Wednesday, November 18, 2009

Sigh of the wind

So much pain, so much. Sometimes it just can even believe it. I really am way to sensitive. I one time made myself cry by pressing someone to open up about something. She started crying harder, and I still had no idea what was wrong, by the time she told me, I was already crying to. What a perfect night that was...
Pain.
From the very start it felt like a dream. Every moment was like a waking dream. Then we woke up.
Pain.
But I cant really say I blame you my dear, after all I had already known you 6 times longer then I should have. A friend, a good friend once told me: "Staying in love is fully acsepting someone as they are."
I did that. I even acsept that who you are is alone. It was a hard thing when I realized that staying in love with you, Nu, ment walking away. No, letting you just walk away. I never left you.
I guess you grew to hate me because I was something that didnt fit your veiw of the world. I never left, like you said I would. How many times did you tell me I would leave you. How many times did you exspect me to hurt you so much that you saw what wasnt there?
I remember one iconic time... I said "Thanks for running this with me." You heard, "Thanks for ruinning this for me." Maybe just that once I am glad that we were stuck in text, broken apart by cold missleading logic. You could just look again and see what I really said.
Thoese were good times, …different times. Round 2 was very different, I think I tried to start were I left off with you. You started off at square one again. No, thats not right, you never left your castle at all.
How many lies did you tell me? How many secrets did you keep? I dont think I ever knew you at all.
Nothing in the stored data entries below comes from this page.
ScLaO3 in No. 11 was studied in GGA-PBEsol, where its enthalpy of formation equals -3.5 eV/atom.
Within PET-OMat-S (machine-learned potential), Co3Al3Pt2Ir4 in No. 139 is found to have an enthalpy of formation of -0.4 eV/atom.
Ga2Ta3N in No. 213 was studied in HSE06 (remark: doubtful: it includes the strain energy of another functional's geometry), where its enthalpy of formation equals -0.6 eV/atom.
Within HSE06, In5PdY3 in No. 189 (remark: doubtful: it includes the strain energy of another functional's geometry) is found to have an enthalpy of formation of -0.7 eV/atom.
ErV2Ga4 in I4/mmm was studied in vdW-DF2 (remark: doubtful: it includes the strain energy of another functional's geometry), where its enthalpy of formation equals -0.1 eV/atom.
NbZr2HfN4 in No. 160 was studied in GGA-PBEsol, where its enthalpy of formation equals -1.7 eV/atom.
Within mBEEF, InTeS in Cmcm (remark: doubtful: it includes the strain energy of another functional's geometry) is found to have an enthalpy of formation of -0.4 eV/atom.
Within WC, Cd2AgLi3Ge2Se6Te2 in No. 1 (remark: doubtful: it includes the strain energy of another functional's geometry) is found to have an enthalpy of formation of -0.5 eV/atom.
Hf3TiN in Amm2 was studied in r²SCAN, where its enthalpy of formation equals -0.8 eV/atom.
SnIn2Ag2 in No. 127 was studied in PET-MAD-S 1.6 (machine-learned potential) (remark: doubtful: it relaxed to a cell whose proportions differ from the given one's by over 8%), where its enthalpy of formation equals 0.1 eV/atom.
Al5CuPtCo in No. 99 was studied in MACE-MPA-0 (machine-learned potential), where its enthalpy of formation equals -0.4 eV/atom.
Within GGA-PBEsol, YAsO4 in No. 180 is found to have an enthalpy of formation of -2.2 eV/atom.
Within HSE06, BiPdMg4 in No. 15 (remark: doubtful: it includes the strain energy of another functional's geometry) is found to have an enthalpy of formation of -0.4 eV/atom.
Zn2In3ScN2 in No. 38 was studied in PET-MAD-S 1.6 (machine-learned potential), where its enthalpy of formation equals -0.2 eV/atom.
Ag2CaSr in No. 123 was studied in LDA (remark: doubtful: it includes the strain energy of another functional's geometry), where its enthalpy of formation equals -0.3 eV/atom.
Au2Rh2Ge2Se7S in Cm was studied in r²SCAN, where its enthalpy of formation equals -0.3 eV/atom.
IrCuS2 in No. 11 was studied in PET-OMat-S (machine-learned potential), where its enthalpy of formation equals -0.3 eV/atom.
Lu2SbPO8 in No. 111 was studied in r²SCAN, where its enthalpy of formation equals -2.8 eV/atom.
Ta2Te3 in No. 11 was studied in PET-OMat-S (machine-learned potential) (remark: doubtful: it includes the strain energy of another functional's geometry), where its enthalpy of formation equals -0.3 eV/atom.
Au3Pd5Rh in No. 44 was studied in MACE-MPA-0 (machine-learned potential), where its enthalpy of formation equals 0.0 eV/atom.
YAgS2 in C2/m was studied in PET-OMAD-S+D3(BJ) (machine-learned potential), where its enthalpy of formation equals -1.4 eV/atom.
Within PET-OMAD-S (machine-learned potential), Sr2Pd6Ga in C2/m is found to have an enthalpy of formation of -0.6 eV/atom.
Within r²SCAN, Ru2NbZr in No. 225 is found to have an enthalpy of formation of -0.5 eV/atom.
SnTl2F2Br4 in No. 12 was studied in r2SCAN+rVV10, where its enthalpy of formation equals -1.5 eV/atom.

Thats not true, it was your heart I never understood. I got to know your masks and shells very well. But your heart was always hidden from me.
I like to say I dont understand, but thats only a half truth. I understand what you are and why. I just have trouble with why you never saw whats so plainly painted on your face for all others to see.
Pain.
You fear it, you had it, you need it to survive.
They killed you that day, the real, loving, open you. The girl I think you used to be. When they raped and cut you, they may as well finished the deed. They drove you so far into your self you may never come back out.
Pain. The Beast of man. Taking what it wants. Hurting in blind seperation. Hurting himself…

I just couldnt do that, I would feel every drop of pain. It would kill.